Madeover: The Radical Jewelry Makeover Artist Project!
Madeover: The Radical Jewelry Makeover Artist Project! features 25 artists from across the U.S. and abroad. This jewelry collective has been exploring Radical Jewelry Makeover’s (RJM) core values since 2014, by creating a broader series of works. The resulting Madeover jewelry is exciting, fresh, and 100% recycled or reused, and provides innovative examples of how to work with previously donated unwanted and cast-off jewelry.
Represented artists include Curtis Arima, Julia Barello, Erica Bello, Angela Bubash, Raissa Bump, Melissa Cameron, Jim Charles, Kat Cole, Gabriel Craig and Amy Weiks, Jack da Silva, Marilyn da Silva, Sarah Holden, Yevegnia Kaganovich, Kathleen Kennedy, Taylor Zarkades King, Deb Lozier, Chelsea Nanfelt-Rowe, Sarah Parker, Suzanne Pugh, Caitie Sellers, Jina Seo, Rachelle Thiewes, Stephanie Voegele, Adam Whitney, and April Wood.
Radical Jewelry Makeover is an international traveling community mining and jewelry recycling project that is both performance and event, linking recycling, reuse, and collaborative work sessions with the creation of innovative jewelry. The project creates a transparent circular supply chain that starts at donors’ jewelry boxes, asking community members to mine their collections and donate their old unwanted jewelry. Jewelers work as refiners and designers, transforming the donations into new Madeover pieces of jewelry, using environmental and human health as primary design criteria. Receiving roughly 100lbs of unwanted jewelry at each installment begs the question, “is there really a need for newly mined material?” RJM lays bare the social and environmental destruction of mining, inspiring artists to shift their practices towards sustainable solutions, and asking communities to radically alter their habits of consumption.

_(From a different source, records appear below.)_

Computed values

amorphous SiO₂ with 4.1 × 10¹⁴ Si-CH₃ groups/cm², etch step (*O)3Si(CH3) + HF(g) + H2O(g) → (*O)3SiF + CH4(g) + H2O(g) (HF replacing CH3, with H2O as the proton's relay), at the Si that starts bonded to O at 1.61, O at 1.64, O at 1.66 and C at 1.84 Å, whose 1.84 Å bond breaks, 1.45 nm² cell by HSE06-D3(BJ)//r²SCAN+rVV10 (remark: r2SCAN+rVV10 missed its lab check on barriers; a lower path may exist; may include the release of crowding strain; one patch of a glass that a learned potential made; one site of one small amorphous model) => activation barrier (from the adsorbed state) 2.52 eV, transition-state energy (relative to the separated reactants) 1.62 eV, reverse barrier (from the adsorbed products) 3.67 eV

Task: estimate the DFT-r2SCAN result for an O atom (bonded to 1 In, 1 Ga and 2 Zn; to 1 In, 1 Ga and 1 Zn without the defect; 3.91 Å from the defect) at an O vacancy holding one H (charge +1; as H on metal; the missing O was bonded to 1 In and 2 Zn; nearest metals In at 1.9 Å, Zn at 2.2 Å, Zn at 2.3 Å, Zn at 3.3 Å and In at 4.1 Å) in low-density non-crystalline InGaZnO4 (mass density 5.24 g/cm³) (remark: such values missed their lab check; a learned potential made the glass; includes a lasting rearrangement of the glass).
Answer: ¹⁷O quadrupole coupling C_Q (eQV_zz/h) 3.29 MHz and quadrupolar asymmetry parameter ηQ 0.62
Computed values

TiN(001)/m-ZrO2(010)/TiN(001) stack with 5.5 extra O atoms per nm², Zr atom (bonded to 7 O at 2.09 to 2.39 Å; 2.3 Å from the defect's centre; 3.1 Å into the monoclinic ZrO2(010) from the electrode's outer plane) at an O vacancy (2.0 Å into the monoclinic ZrO2(010) from the electrode's outer plane) in a stack by r2SCAN ΔSCF (remark: atoms' shifts narrowly missed their lab check; one small model of the interface; includes a wider rearrangement of the stack; atoms move off their sites; the defect has rebonded away from its first site; a final state screened by an electron from the metal, up to 1 eV under the poorly screened one; the oxide's binding energies are probably too high) => difference of the Zr 3d binding energy from that of gaseous ZrF4 (the solid's counted from the Fermi level, and the gas's from the vacuum level) -8.87 eV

DFT results

At the r2SCAN+rVV10 level, the cesium sodium manganese chloride Cs<sub>2</sub>NaMnCl<sub>6</sub> (space group I4/mmm, no. 139) shows a volume of 27 Å3/atom.
At the r2SCAN level, AgCo<sub>2</sub>SeCl<sub>3</sub> (space group R-3m, no. 166) (remark: the magnetic order is undecided) shows a magnetization M of 0.0 μB per atom.
At the r2SCAN+U level, the lithium copper cobalt fluoride LiCuCoF<sub>6</sub> (space group Pc, no. 7) shows a volume of 11 Å3/atom.
According to HSE06, CdMnO2 (space group I-42d) has a HSE06 band gap of 1.04 eV.
According to r2SCAN, the titanium cobalt nickel silicide Ti<sub>6</sub>Co<sub>8</sub>Ni<sub>8</sub>Si<sub>7</sub> (space group Fm-3m, no. 225) has a largest local moment of 0.77 μ_B, a magnetization of 0.00 T, a magnitude of the spin polarisation P at the Fermi energy of 0.0 % and an energy gain of the FM state over the most stable alternative spin configuration of -11 meV per magnetic atom.
According to r2SCAN, the magnesium iron hydride Mg<sub>3</sub>Fe<sub>2</sub>H<sub>14</sub> (space group P-4, no. 81) has a theoretical band gap of 2.6 eV.
At the PBE level, delafossite AgCoO2 (space group R-3m) shows a crystal density of 7.34 g/cm³, an energy relative to the most stable decomposition products of -68 meV per atom and an atomisation energy per atom of 4.22 eV atom⁻¹.
According to r2SCAN, the sodium scandium sulfide NaScS<sub>2</sub> (space group R-3m, no. 166) has a volume of 20 Å3/atom.
According to r2SCAN, Si<sub>3</sub>As<sub>4</sub> (space group P-43m, no. 215) has a theoretical smallest direct band-gap energy E<sub>g</sub>,dir of 0.78 eV.
In the lab, AuCl (I41/amd) shows a formation enthalpy of -35 kJ/mol (298 K, thermochemical tables). According to r2SCAN+rVV10, the gold chloride AuCl (space group P2<sub>1</sub>/m, no. 11) has a ΔE<sub>f</sub> of -0.3 eV atom⁻¹.
According to HSEsol, the potassium sodium mercury antimonide KNa<sub>2</sub>Hg<sub>3</sub>Sb<sub>3</sub> (space group P-62m, no. 189) has a theoretical band gap of 0.0 eV.
According to r2SCAN+U, Rb2FeI4 (space group P-1) has a crystal density of 3.82 g/cm³ and an energy relative to the most stable decomposition products of -22 meV per atom.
First-principles data

| Crystal | Symmetry | System | Functional | Result |
|---|---|---|---|---|
| Hf3C2Bi2 | R-3m | - | r²SCAN+D4 | formation energy -0.80 eV per atom |
| BaPdGa<sub>6</sub> | P4/mmm | (211) surface plane | r²SCAN+rVV10 | work function 3.64 eV |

Computed values

We ran PBEsol on Si: the Si(001) surface with 1 Al and 2 O added, structure 2e0b5e and found that its energy relative to the starting structure is 0.24 eV.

Task: estimate the r²SCAN+rVV10//rev-vdW-DF2 result for the elementary step MoOCl$_{4}$* → MoOCl$_{3}$* + Cl* on Si-covered Mo(110) with 10.7 preadsorbed Si atoms per nm² (surface cell area 1.12 nm²) (remark: the same calculation in rev-vdW-DF2 missed its lab check on clean surfaces' barriers; the surface itself rearranges; an adsorbed state may be short-lived; it may split as it lands; a ligand has nearly left the adsorbed molecule).
Answer: activation barrier from the adsorbed reactant 0.12 eV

LaAcO$_{2}$(O$_{2}$) in C2/m, No. 12, (11$\bar{2}$) surface plane by r²SCAN+rVV10 → IE (semilocal DFT) 5.21 eV, electron affinity (semilocal DFT) 1.45 eV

Radical Jewelry Makeover fundamentally trusts and relies on community participation in order to function. Through collaboration and connection, RJM has built an international network of artists and donors committed to changing the way we make jewelry and source materials. Madeover jewelry is the vehicle to spread the story of the need for transparency and circularity within the jewelry field. RJM jewelry invites conversation, questions and attention, helping to broaden the reach of the project. Because of its uniqueness and geographic reach through institutional partnerships, RJM has the potential to truly impact how jewelry is made and where its materials are sourced.
Please join directors and curators Susie Ganch and Kathleen Kennedy for an opening reception at Bario Neal on November 17 from 6-8pm.